Bullsnakes are not a new snake for me so I no longer "have to catch" them (another story).  Using my camera to capture them in situ (as found) is much more rewarding now instead of quickly pouncing on them.  As I kept my eye on the baby snake, I began to swing my camera around off my back (where I keep it so it doesn't bang on the rocks as I bend over to flip them) to take a picture of the baby bullsnake in situ.  As soon as I brought the camera to my eye, the snake bolted down the hole.  FUCK - I should have grabbed it to make sure I caught a snake to ensure good snake mojo followed me to Florida.  Little did I know that my luck was about to explode.

Small hole leading to hibernaculum that the baby bullsnake escaped down.
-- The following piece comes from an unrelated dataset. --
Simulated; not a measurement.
{"formula": "Ce2AtBr5", "space_group": "Pm", "property": "orbital make-up of the electronic states", "method": {"name": "r²SCAN+U (U = 1 eV on Ce), with Löwdin's projections of the states", "program": "dft", "known_error": "We haven't tested it with a U on an f shell, and without a U another choice of orbitals often changes a share by 10 to 60% of itself, and typically moves a centre by 0.1 eV, or by 0.3 for an early metal's d and 0.7 for a metal's p."}, "notes": ["The DFT code projects the states on free atoms' orbitals, made orthogonal by Löwdin's method, and our own script averages over energy, so counts and shares are approximate.", "A shell's centre is the mean energy of the middle 80% of its filled states, over all its element's atoms, and its marks are the means around their 10% and 90% points. Its count includes its share of the bonds, so a formally empty shell has one too.", "Energies are from the valence-band top, and states are counted down to −12 eV, or −17 for Ce 5d, At 6p and Br 4p. A shell may have gaps between its marks, so its centre is a mean and needn't be a level. Weight in a distant band can pull a mark far out, and the centre too.", "The U lowers the filled states of the shell that it acts on and raises the empty ones, so these figures depend on its size.", "The shares of the highest filled and the lowest empty state are means over any states that are degenerate with them. Those within 0.3 eV can differ, since a flatter band nearby can outweigh that state.", "Most metals' empty p shells aren't projected on, so their neighbours' counts and shares take in part of that weight.", "The d shell of Ce is wide enough to take in part of the neighbours' states, so its weight in the filled states can be too high.", "These states are calculated without spin–orbit coupling, which would split At 6p, Br 4p and Ce 4f.", "The remaining notes are on the crystal's structure and ground state.", "Nearly all the compounds of At from which the hull is built are copies of like elements' compounds, so a missing competing phase is likelier than usual.", "Spin–orbit coupling, left out unless a result names it, is strong in At. In our r²SCAN tests it raised four astatides' formation energies by 0.2 eV per At atom, lowered KAtF₄'s by as much, and narrowed the astatides' gaps by up to 0.9 eV.", "In our tests on UO₂, CeO₂ and CeF₃, the gap in r²SCAN+U was about 1 to 3 eV too narrow (against the measured gaps in Chen and Kaltsoyannis, J. Phys. Chem. C 126, 11426, 2022; Lukens et al., Chemical Science, 2023; and Itoh et al., Journal of Luminescence, 2009).", "With spin–orbit coupling a gap in r²SCAN+U is usually too narrow, so it needn't be nearer the real one than the gap without.", "r²SCAN+U can choose the wrong magnetic order, or give one to a crystal that really has none."], "caution": "The crystal's structure or ground state is in some doubt; see the notes after the results.", "values": {"filled_shells": {"Ce 5d": {"electrons_per_atom": 1.6, "centre_eV": null, "lower_mark_eV": null, "upper_mark_eV": -1.1}, "Ce 4f": {"electrons_per_atom": 1.2, "centre_eV": -0.35, "lower_mark_eV": -1.6, "upper_mark_eV": -0.1}, "At 6p": {"electrons_per_atom": 5.2, "centre_eV": -0.95, "lower_mark_eV": -2.6, "upper_mark_eV": -0.3}, "Br 4p": {"electrons_per_atom": 5.3, "centre_eV": -2.46, "lower_mark_eV": -3.7, "upper_mark_eV": -1.3}}, "shares_within_0.3_eV_of_the_valence_band_top_percent": {"Ce 4f": 80, "At 6p": 13, "Br 4p": 6, "Ce 5d": 1}, "shares_within_0.3_eV_of_the_conduction_band_bottom_percent": {"Ce 4f": 97, "Br 4p": 1, "Ce 5d": 1}, "shares_of_the_highest_filled_state_percent": {"Ce 4f": 61, "At 6p": 28, "Br 4p": 7, "Ce 5d": 3}, "shares_of_the_lowest_empty_state_percent": {"Ce 4f": 99}, "other_spins_edge_below_the_valence_band_top_eV": 0.27, "other_spins_edge_above_the_conduction_band_bottom_eV": 0.89, "top_and_bottom_have_opposite_spins": false}, "structure": {"cell": {"a": 8.249, "b": 4.288, "c": 8.563, "beta": 111.49}, "sites": [["Ce", "1a", 0, 0, 0], ["Ce", "1b", 0.3988, 0.5, 0.7233], ["At", "1a", 0.4298, 0, 0.4415], ["Br", "1a", 0.1204, 0, 0.6718], ["Br", "1a", 0.5991, 0, 0.9664], ["Br", "1b", 0.2754, 0.5, 0.0321], ["Br", "1b", 0.8008, 0.5, 0.7523], ["Br", "1b", 0.9634, 0.5, 0.2275]], "relaxed_in": "r²SCAN+U (U = 1 eV on Ce)", "starting_structure": "a guess, made by putting other elements into another crystal's structure, with its cell estimated from like compounds, by learned potentials and a fit to DFT's volumes"}, "ground_state": {"method": "r²SCAN+U", "program": "dft", "energy_above_hull_meV_per_atom": 9, "magnetic_order": "ferromagnetic", "kind_of_order_is_decided_in_this_method": false}, "notes_on_the_results": {"notes": ["Part of Ce 5d lies far down, among the s bands, which pull its lower mark down to −12.4 eV, and can pull its centre too, which comes out at −3.46 eV, so neither is given as a value.", "The remaining notes are on the crystal's structure and ground state.", "The crystal's relaxation moved far from the starting structure.", "The magnetic order is undecided, since the lowest states are too close to rank with confidence.", "The gap depends on the order: in r²SCAN+U and on the same k-points, another state, with opposed spins and no net moment, has a gap that is 0.13 eV wider.", "The electrons with a U may settle in several states, and this is the lowest that a search found in this cell."]}, "run_times": {"this_property": ["r²SCAN+U single point with density of states (8 atoms, 96 k-points, 728-point k-mesh for the density of states, spin-polarised): 5.4 min on 16 vCPUs (Intel Xeon)."]}}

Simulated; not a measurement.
{"formula": "C10H14Cl2CoN2O2", "space_group": "P-1", "property": "magnetic ordering temperature, exchange couplings and magnons", "method": {"name": "r²SCAN+rVV10 fit to collinear orders' energies, with a classical Monte Carlo", "program": "The DFT code and UppASD 6.0.2", "known_error": "On insulators in our tests, it came within a quarter of the measured ordering temperature for 8 of 17, and was mostly too high."}, "notes": ["The couplings are from the energies of collinear orders, with the relaxed crystal held. 14 runs were made, in cells of up to 62 atoms. The k-meshes have 18 to 27 points.", "They are fitted to E = −Σ J e·e over pairs of unit vectors, so a positive J favours parallel spins. There are 7 couplings, out to 9.2 Å, which take in those of longer bonds. They have as many terms as there are energies, so nothing tests the fit.", "The magnons are from linear spin-wave theory without anisotropy.", "The Curie–Weiss temperature is much rougher than an ordering temperature, and can have the wrong sign where couplings compete.", "A coupling's neighbours are the number of such pairs that an atom of its first site has, on average.", "With the same couplings, quantum spins S would have mean-field and Curie–Weiss temperatures (S + 1)/S times as large as these classical ones.", "The remaining notes are on the crystal's structure and ground state.", "Without a U, the gap in r²SCAN+rVV10 of a compound with moments on an open d shell can be several times too narrow.", "r²SCAN+rVV10 can choose the wrong magnetic order, or give one to a crystal that really has none."], "caution": "Some of these results are doubtful; see the notes after them.", "values": {"neel_temperature_K": 3.9, "mean_field_temperature_K": 7.4, "curie_weiss_temperature_K": -7.8, "model_keeps_the_order": true, "magnon_bandwidth_meV": 1.3, "fastest_magnon_speed_km_per_s": 1.0, "slowest_magnon_speed_km_per_s": 0.17, "mean_spins_with_what_they_induce_μB": {"Co": 3.0}, "chief_couplings": [{"pair": "Co–Co", "distance_Å": 6.1, "neighbours": 2, "spins": "opposed", "J_meV": -0.36}, {"pair": "Co–Co", "distance_Å": 6.45, "neighbours": 2, "spins": "opposed", "J_meV": -0.6}, {"pair": "Co–Co", "distance_Å": 8.25, "neighbours": 2, "spins": "parallel", "J_meV": -0.01}, {"pair": "Co–Co", "distance_Å": 8.4, "neighbours": 2, "spins": "parallel", "J_meV": 0.0}, {"pair": "Co–Co", "distance_Å": 8.85, "neighbours": 2, "spins": "opposed", "J_meV": 0.0}, {"pair": "Co–Co", "distance_Å": 9.0, "neighbours": 2, "spins": "parallel", "J_meV": -0.01}, {"pair": "Co–Co", "distance_Å": 9.15, "neighbours": 2, "spins": "opposed", "J_meV": -0.03}]}, "structure": {"cell": {"a": 6.098, "b": 6.448, "c": 8.397, "alpha": 108.15, "beta": 103.51, "gamma": 97.77}, "sites": [["N", "2i", 0.0284, 0.148, 0.2672], ["H", "2i", 0.0895, 0.3827, 0.7628], ["H", "2i", 0.2475, 0.4074, 0.047], ["H", "2i", 0.2975, 0.7878, 0.4564], ["H", "2i", 0.3246, 0.9267, 0.7736], ["H", "2i", 0.3834, 0.2327, 0.333], ["H", "2i", 0.4161, 0.2469, 0.0038], ["H", "2i", 0.4398, 0.3916, 0.6555], ["Co", "1a", 0, 0, 0], ["C", "2i", 0.0733, 0.3165, 0.6241], ["C", "2i", 0.1425, 0.7755, 0.4979], ["C", "2i", 0.1579, 0.8555, 0.6747], ["C", "2i", 0.2378, 0.2349, 0.386], ["C", "2i", 0.2675, 0.3223, 0.5643], ["O", "2i", 0.2746, 0.2591, 0.0395], ["Cl", "2i", 0.2739, 0.7622, 0.0704]], "relaxed_in": "r²SCAN+rVV10", "starting_structure": "a measured one from the Crystallography Open Database"}, "ground_state": {"method": "r²SCAN+rVV10", "program": "dft", "energy_above_hull_meV_per_atom": 167, "magnetic_order": "antiferromagnetic"}, "notes_on_the_results": {"notes": ["All of one atom's couplings add up to: Co +1.91 meV. In such a sum each counts as positive where it favours this order. In the model, parallel spins lie 2.0 meV per spin above this order, with the structure held.", "In the model this order is stable against every small turn, so no spiral, canting or other order lies lower.", "In one direction its order has next to no stiffness, since its layers or chains are hardly coupled or since couplings cancel, and a lone layer or chain of such spins never quite orders. So the Monte Carlo's figure is only an estimate: the temperature at which the order spreads across the finite sample that was simulated, or across one of its layers. Whether and where the real crystal orders would depend on its anisotropy and on quantum fluctuations, which are left out.", "The remaining notes are on the crystal's structure and ground state.", "Its volume ends 6% smaller than in the measured structure from which it began. The calculation leaves out thermal and zero-point expansion."]}, "run_times": {"this_property": ["r²SCAN+rVV10 single point, 14 runs (62 atoms, spin-polarised): from 21 s (24 k-points) to 84 s (3×3×3 k-mesh) on 16 vCPUs (Intel Xeon), summing to 9.3 min.", "UppASD, classical Heisenberg Monte Carlo temperature scan with the model's ground state and spin waves (2 spins and 14 couplings per cell, supercells of some thousands of spins): 14 s on 16 vCPUs (Intel Xeon).", "Together these used 2.5 vCPU-hours."]}}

Rock with the prize is to the right.
Unlike adults, baby bullsnakes in situ are not very easy to find so when you find one you better keep looking for another one.  They seem to occur in twos and threes.  Knowing this, I was pretty confident that if I flipped the nearby rocks, I would easily find another bullsnake to get the giant and grotesque snake-less winter monkey off my back.  I got to work flipping rocks.  The third rock I flipped about flipped me out.  Under the rock was a milksnake almost 3 feet long.  It was a monster!  Milksnakes in Colorado are normally around 2 feet long so just the size of it got me excited.  I don't remember what I screamed as I found my March 14th monster milksnake but I am guessing it was close to what my friend and mentor screamed when we found a pale milksnake together in Nebraska 19 years earlier - "THERE'S THE MOTHER FUCKER NOW!".  Yes, John - you really did scream that.
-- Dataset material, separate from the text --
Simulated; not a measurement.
{"formula": "Li3Mg2UO6", "space_group": "C2/m", "property": "refractive index and optical absorption", "method": {"name": "r²SCAN+U by independent particles, moved to HSE06's gap, without excitons, local fields, phonons or spin–orbit coupling", "program": "dft", "known_error": "We have no test on magnets, and in our tests on 54 other crystals with direct gaps over 1.2 eV, it missed the refractive index measured below the gap by 3% on average."}, "notes": ["In a magnet one shift for all transitions is crude, and those within an ion's own shell, which colour many such crystals, are missing. With uranium, spin–orbit coupling could lower the edge by anything from almost nothing to about 1.2 eV, and no value from this spectrum is corrected for that. If p, d or f levels of uranium form a band edge, spin–orbit coupling mixes them, which can brighten a weak or forbidden transition, though not one that parity forbids, and can shrink the spread between polarisations. r²SCAN+U misplaces the f levels of uranium, so the transitions from or to them are unreliable.", "Spin–orbit coupling, which is left out, splits a partly filled f shell, and may change the gap and this spectrum markedly.", "The onsets share the error of HSE06's gap. We have no test on such magnets, and in our tests on four magnetic dioxides of actinides HSE06 missed the measured gap by 0.3 eV on average.", "The remaining notes are on the crystal's structure and ground state.", "The ground state's moments on uranium are the spins alone, without the orbital moments that spin–orbit coupling brings. The real moments on uranium, and their order, may be quite different, or they may vanish.", "In our tests on UO₂, CeO₂ and CeF₃, the gap in r²SCAN+U was about 1 to 3 eV too narrow (against the measured gaps in Chen and Kaltsoyannis, J. Phys. Chem. C 126, 11426, 2022; Lukens et al., Chemical Science, 2023; and Itoh et al., Journal of Luminescence, 2009).", "With spin–orbit coupling a gap in r²SCAN+U is usually too narrow, so it needn't be nearer the real one than the gap without.", "r²SCAN+U can choose the wrong magnetic order, or give one to a crystal that really has none."], "caution": "Some of these results are doubtful; see the notes after them.", "values": {"refractive_index_at_long_wavelengths": 1.86, "electronic_permittivity": 3.46, "refractive_index_at_589_nm": 1.89, "refractive_index_at_589_nm_by_polarisation": {"nearly perpendicular to the ab plane": 1.84, "along b": 1.91, "at 7° from a": 1.93}, "birefringence_at_long_wavelengths": 0.083, "birefringence_at_589_nm": 0.089, "abbe_number": 41, "onset_of_direct_absorption_at_1_per_μm_eV": 4.14, "onset_above_band_gap_eV": 0.13, "onset_of_direct_absorption_at_10_per_μm_eV": 5.89, "direct_absorption_at_589_nm_per_μm": 0, "efficiency_of_an_ideal_solar_cell_0.5_μm_thick_by_direct_absorption_percent": 0.0}, "structure": {"cell": {"a": 5.328, "b": 9.445, "c": 5.166, "beta": 107.52}, "sites": [["Li", "2a", 0, 0, 0], ["Li", "4g", 0, 0.3031, 0], ["Mg", "4h", 0, 0.1673, 0.5], ["U", "2d", 0, 0.5, 0.5], ["O", "4i", 0.2288, 0, 0.726], ["O", "8j", 0.2396, 0.3305, 0.7345]], "relaxed_in": "r²SCAN+U (U = 1 eV on uranium)", "starting_structure": "a calculated one from the Alexandria database"}, "ground_state": {"method": "r²SCAN+U", "program": "dft", "energy_above_hull_meV_per_atom": 49, "magnetic_order": "ferromagnetic", "kind_of_order_is_decided_in_this_method": false}, "notes_on_the_results": {"notes": ["Every transition is moved up by 1.18 eV, which makes the least direct gap 4.06 eV, as in HSE06. The band gap in HSE06 is 4.00 eV, and without phonons nothing is absorbed between the two.", "The transition across r²SCAN+U's least direct gap, at Γ, is forbidden or nearly so: its Kane energy 2|p|²/m is under 0.01 eV. The first transition at that point whose mean Kane energy is 1 eV or more lies 2.49 eV higher.", "Some polarisation reaches 1 per μm at 4.12 eV, but from 4.71 to 5.51 eV none does, and only at 5.60 eV do they all. The first polarisation lies along b and the last at 51° from c, 90° apart. In between, the strongest absorption falls back to 0.00 per μm, at 4.90 eV.", "Up to 11 eV, the mean ε₂, smoothed by 0.1 eV, has peaks of 3.2 at 6.6 eV and 3.3 at 7.6 eV.", "A weaker band lies below the main absorption, and the onset at 1 per μm may be either's.", "The remaining notes are on the crystal's structure and ground state.", "The magnetic order is undecided, since the lowest states are too close to rank with confidence."]}, "run_times": {"this_property": ["HSE06 single point with band energies, 2 runs (12 atoms, 4×4×4 k-mesh, bands at 3 k-points, spin-polarised): 53 to 81 s each on 16 vCPUs (Intel Xeon).", "PBEsol+U single point, 2 runs (12 atoms, 3×3×3 k-mesh, spin-polarised): 7 s each on 4 vCPUs (Intel Xeon).", "PBEsol+U search for the lowest filling of the orbitals (12 atoms, 3×3×3 k-mesh, spin-polarised, light settings): 50 s on 4 vCPUs (Intel Xeon).", "r²SCAN+U single point with independent-particle optics, 2 runs (12 atoms, 288 k-points, spin-polarised): 25 s (1 k-point for the optics, 30 empty bands) and 3.1 min (43 empty bands, k·p interpolation between the k-points) on 16 vCPUs (Intel Xeon).", "Together these used 96 vCPU-minutes."]}}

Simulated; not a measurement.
{"formula": "La5Mo2O12", "space_group": "P1", "property": "surface energy and band edges", "of": {"face": "(0 0 1)", "terminations": ["La, with 2 O at 0.46 Å and La at 1.03 Å beneath it as cut", "O, with LaO at 0.11 Å beneath it as cut"]}, "method": {"name": "r²SCAN+U (U = 2.7 eV on Mo) on a slab", "program": "dft"}, "notes": ["Those differ slightly, which adds to the error of any difference between the runs, and can by itself fail a check.", "The cut breaks 15.2 La–O (2.42 to 2.62 Å) bonds per nm², for the two new faces together.", "The slab's two sides differ, so its energy and stress are their means, and any pair of numbers is in the order of the terminations.", "With a U, the d or f electrons at a face may have several states, and no other was sought.", "The slab is bare and stoichiometric. A learned potential (PET-OMat) chose its cut.", "The remaining notes are on the crystal's structure and ground state.", "The gap in r²SCAN+U may be too narrow, but a U on Mo or W can also open a gap in a crystal that is really a metal.", "r²SCAN+U can choose the wrong magnetic order, or give one to a crystal that really has none.", "With a U, an order of the d orbitals can distort a crystal far more than it really does."], "caution": "Some of these results are doubtful; see the notes after them.", "structure": {"cell": {"a": 6.127, "b": 7.141, "c": 7.823, "alpha": 105.71, "beta": 90.06, "gamma": 115.33}, "sites": [["La", "1a", 0, 0, 0], ["La", "1a", 0.0043, 0.9998, 0.5273], ["La", "1a", 0.3819, 0.7656, 0.7167], ["La", "1a", 0.388, 0.7633, 0.1893], ["La", "1a", 0.6922, 0.3826, 0.8552], ["Mo", "1a", 0.4666, 0.3814, 0.359], ["Mo", "1a", 0.9382, 0.3821, 0.3531], ["O", "1a", 0.1005, 0.6964, 0.9384], ["O", "1a", 0.1214, 0.7045, 0.4385], ["O", "1a", 0.2001, 0.3802, 0.525], ["O", "1a", 0.2096, 0.3842, 0.1835], ["O", "1a", 0.2857, 0.0764, 0.2803], ["O", "1a", 0.2895, 0.0734, 0.7811], ["O", "1a", 0.5914, 0.6868, 0.4321], ["O", "1a", 0.5987, 0.6924, 0.9354], ["O", "1a", 0.6912, 0.3846, 0.541], ["O", "1a", 0.6982, 0.3781, 0.1764], ["O", "1a", 0.7858, 0.0676, 0.7757], ["O", "1a", 0.7995, 0.0592, 0.2827]], "relaxed_in": "r²SCAN+U (U = 2.7 eV on Mo)", "starting_structure": "a calculated one from the Alexandria database", "slab": {"atoms": 114, "thickness_A": 22.4, "surface_cell": {"a": 7.14, "b": 11.24, "gamma": 99.7}}}, "values": {"mean_surface_energy_J_per_m2": null, "ionisation_energy_eV": null, "electron_affinity_eV": null}, "ground_state": {"method": "r²SCAN+U", "program": "dft", "energy_above_hull_meV_per_atom": 0, "magnetic_order": "antiferromagnetic"}, "notes_on_the_results": {"notes": ["As cut, the slab has an electric field inside, from a polar cut or from charge that passes between its sides, and it wasn't relaxed. Another termination of this face needn't have one. Such a field tilts a slab's levels, and makes its energy depend on its thickness. So its figures are unreliable, and none is given as a value.", "The remaining notes are on the crystal's structure and ground state.", "The crystal's structure is within 0.1 Å of space group C2.", "The crystal's relaxation began in space group C2/m with 19 atoms in the primitive cell, and didn't keep that symmetry.", "A U works against bonds between atoms of Mo or W, and favours moments in their place. In this crystal, atoms of Mo or W have moments, and their polyhedra share edges or faces. Not all such neighbours really bond. But if these do, their moments, their couplings and the gap may be false, and a form with shorter bonds may be more stable. An oxide may also seem much more stable than it is: of 36 with such moments, the U lowered the energy above the hull in 28, and by over 100 meV per atom in 11."], "on_the_method": {"known_error": "None applies, since it gives no value."}}, "run_times": {"this_property": ["The learned potential PET-OMat, first guess at the structure, which DFT may not use (38 atoms): 12 s on 4 vCPUs (AMD EPYC).", "The learned potential PET-OMat, screening and relaxations of candidate slabs, 7 runs: from 9 s (at most 96 atoms) to 11 min (at most 200 atoms, 9 faces) on 16 vCPUs (AMD EPYC), summing to 27 min.", "r²SCAN+U single point, with its SCF unconverged, 2 runs (6 k-points, spin-polarised, cell with vacuum): 32 min (114 atoms) and 68 min (152 atoms) on 32 vCPUs (AMD EPYC).", "r²SCAN+U single point, 5 runs (6 k-points, spin-polarised, cell with vacuum): from 26 min (114 atoms) to 2.1 h (152 atoms) on 32 vCPUs, summing to 5.0 h.", "r²SCAN+U single point (76 atoms, 9 k-points, spin-polarised, cell with vacuum): 15 min on 16 vCPUs (AMD EPYC).", "r²SCAN+U single point, 17 runs (spin-polarised): from 29 s (38 atoms, 24 k-points) to 5.4 min (38 atoms, 336 k-points) on 16 vCPUs (AMD EPYC), summing to 38 min.", "r²SCAN+U single point, 6 runs (spin-polarised): from 3.6 min (38 atoms, 448 k-points) to 91 min (190 atoms, 32 k-points, cell with vacuum) on 32 vCPUs, summing to 4.1 h.", "r²SCAN+U relaxation in a fixed cell, 5 runs (spin-polarised): from 1.7 min (38 atoms, 24 k-points, 8 steps) to 10 min (114 atoms, 6 k-points, cell with vacuum, 10 steps) on 16 vCPUs (AMD EPYC), summing to 34 min.", "r²SCAN+U single point with band energies, 3 runs (spin-polarised): from 22 s (38 atoms, 18 k-points, bands at 1 k-point) to 8.7 min (114 atoms, 6 k-points, bands at 17 k-points, cell with vacuum) on 16 vCPUs (AMD EPYC), summing to 17 min.", "HSE06 single point with band energies (38 atoms, 18 k-points, bands at 3 k-points, spin-polarised): 2.3 min on 32 vCPUs (AMD EPYC).", "PBEsol+U single point, 2 runs (38 atoms, 4 k-points, spin-polarised): 17 s each on 4 vCPUs (AMD EPYC).", "PBEsol+U search for the lowest filling of the orbitals (38 atoms, 4 k-points, spin-polarised, light settings): 2.9 min on 4 vCPUs (AMD EPYC).", "HSE06 single point with band energies (38 atoms, 18 k-points, bands at 3 k-points, spin-polarised): 15 min on 32 vCPUs (AMD EPYC).", "HSE06 single point, 2 runs (76 atoms, 2 k-points, spin-polarised, cell with vacuum): 45 min each on 32 vCPUs.", "r²SCAN+U single point, out of memory, 2 runs (152 atoms, spin-polarised, cell with vacuum): 29 s (6 k-points) and 99 s (28 k-points) on 32 vCPUs.", "Together these used 436 vCPU-hours.", "These runs were for 8 cuts of its faces together."]}}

March 14, 2012 - Great Plains Milksnake
I did it!  I found a snake before my Florida trip. Not only did I find a snake, I found a fucking milksnake in March.  This is unheard of in Colorado.  I was pumped and beyond excited for my trip to Florida - I just knew I would find the south Florida rainbow snake.  Unfortunately that did not happen but I do still hold the earliest record for a milksnake in Colorado.
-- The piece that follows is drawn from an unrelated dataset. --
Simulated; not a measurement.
{"formula": "SrRuF5", "space_group": "C2/c", "property": "orbital make-up of the electronic states", "method": {"name": "r²SCAN, with Löwdin's projections of the states", "program": "our DFT code", "known_error": "In our tests on 61 crystals, our DFT code and VASP agreed within 0.05 eV on a centre and 1 point on a share nine times in ten, but another choice of orbitals often changes a share by 10 to 60% of itself, and typically moves a centre by 0.1 eV, or by 0.3 for an early metal's d and 0.7 for a metal's p."}, "notes": ["Our DFT code projects the states on free atoms' orbitals, made orthogonal by Löwdin's method, and our own script averages over energy, so counts and shares are approximate.", "A shell's centre is the mean energy of the middle 80% of its filled states, over all its element's atoms, and its marks are the means around their 10% and 90% points. Its count includes its share of the bonds, so a formally empty shell has one too.", "What a shell has below the lowest energy that is counted, as in the 2s bands of N, O and F, is left out, so its count can be short.", "Energies are from the valence-band top, and states are counted down to −12 eV. A shell may have gaps between its marks, so its centre is a mean and needn't be a level. Weight in a distant band can pull a mark far out, and the centre too.", "The shares of the highest filled and the lowest empty state are means over any states that are degenerate with them. Those within 0.3 eV can differ, since a flatter band nearby can outweigh that state.", "The rest of the states lies in shells that aren't named, such as most elements' outer s, or in no orbital, as between the atoms. Most metals' empty p shells aren't projected on, so their neighbours' counts and shares take in part of that weight.", "The empty d shell of Sr is projected on for the shares, and not for the counts.", "The d shell of Sr is wide enough to take in part of the neighbours' states, so its weight in the filled states can be too high.", "The remaining notes are on the crystal's structure and ground state.", "r²SCAN can choose the wrong magnetic order, or give one to a crystal that really has none."], "caution": "The crystal's structure or ground state is in some doubt; see the notes after the results.", "structure": {"cell": {"a": 9.497, "b": 6.801, "c": 7.944, "beta": 114.76}, "sites": [["Sr", "4e", 0, 0.4532, 0.25], ["Ru", "4a", 0, 0, 0], ["F", "4e", 0, 0.0842, 0.25], ["F", "8f", 0.0108, 0.2898, 0.9712], ["F", "8f", 0.2261, 0.0187, 0.6158]], "relaxed_in": "r²SCAN", "starting_structure": "a calculated one from the Alexandria database"}, "values": {"filled_shells": {"Ru 4d": {"electrons_per_atom": 6.0, "centre_eV": -2.48, "lower_mark_eV": -7.1, "upper_mark_eV": -0.2}, "F 2p": {"electrons_per_atom": 5.6, "centre_eV": -5.5, "lower_mark_eV": -7.1, "upper_mark_eV": -4.2}}, "shares_within_0.3_eV_of_the_valence_band_top_percent": {"Ru 4d": 78, "F 2p": 20, "Sr 4d": 1, "the rest": 1}, "shares_within_0.3_eV_of_the_conduction_band_bottom_percent": {"Ru 4d": 83, "F 2p": 15, "Sr 4d": 1, "the rest": 1}, "shares_of_the_highest_filled_state_percent": {"Ru 4d": 77, "F 2p": 21, "the rest": 2}, "shares_of_the_lowest_empty_state_percent": {"Ru 4d": 82, "F 2p": 15, "Sr 4d": 2, "the rest": 1}}, "ground_state": {"method": "r²SCAN", "program": "our DFT code", "energy_above_hull_meV_per_atom": 51, "magnetic_order": "antiferromagnetic"}, "notes_on_the_results": {"notes": ["The remaining notes are on the crystal's structure and ground state.", "Without a U, the gap in r²SCAN of a compound with moments on an open d shell can be several times too narrow.", "The ground state leaves out spin–orbit coupling, which is strong on Ru, and can change or remove the moments, and with them the order and any gap."]}, "run_times": {"this_property": ["Our DFT code, r²SCAN single point with density of states, 2 runs (14 atoms, 144 k-points, 968-point k-mesh for the density of states, spin-polarised): 2.0 to 2.3 min each on 16 vCPUs (AMD EPYC).", "Of these, the runs added for the analysis of the shells (methods run: r²SCAN) used 33 vCPU-minutes.", "Of these, the runs added for the analysis of the band edges (methods run: r²SCAN) used 37 vCPU-minutes.", "A calculation may also rest on runs that weren't added for it."]}}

So what does that mean today?  It means I am dreaming of snakes.  When I dream of snakes, I cannot think about anything else.  Work tasks don't get completed.  Dinner doesn't get made.  I don't do anything except read and dream about snakes.  My mind goes to happy place regardless of the stress and consequences this brings.  Snakes are my happy place.  Snakes are my religion (not the freaky venomous snake free-handling kind of religion though).

Both of these snakes are rattlesnake eating snakes - I prefer to free-hand these.  :)
I will be dreaming about my March 14th milksnake hoping to break my record by finding one in February.  All my free time will be spent in the field looking for snakes before the chorus frogs even start calling or the tiger salamanders make their overland journeys to breeding ponds.  I am possessed and crazy about snakes this time of year - 4 months of no snakes is way too long for me.  

Florida is on my mind.  Florida is on my agenda.  I turn 40 this year so I am planning a solo trip to Florida to visit my old haunts - to catch some of my favorite snakes.  The short-tailed snake is on my list to find this year but first I need to book my trip.  Do any of you out there want to fund my trip?  I just need about $500.  I doubt I could be that lucky but I had to ask.  Hell, we could make it a tax deduction for you - hint, hint.

All I see is snakes in this photo
South Florida Rainbow Snake habitat
Seriously though - whatever it costs, it is worth me getting out of Colorado in the next month or so. As soon as I start catching snakes, my mood changes.  My SAD disappears with the beginning of snake season. This makes me wonder why I live in Colorado.  Oh yeah - it is incredible here if I just can survive the snake-less winter every year.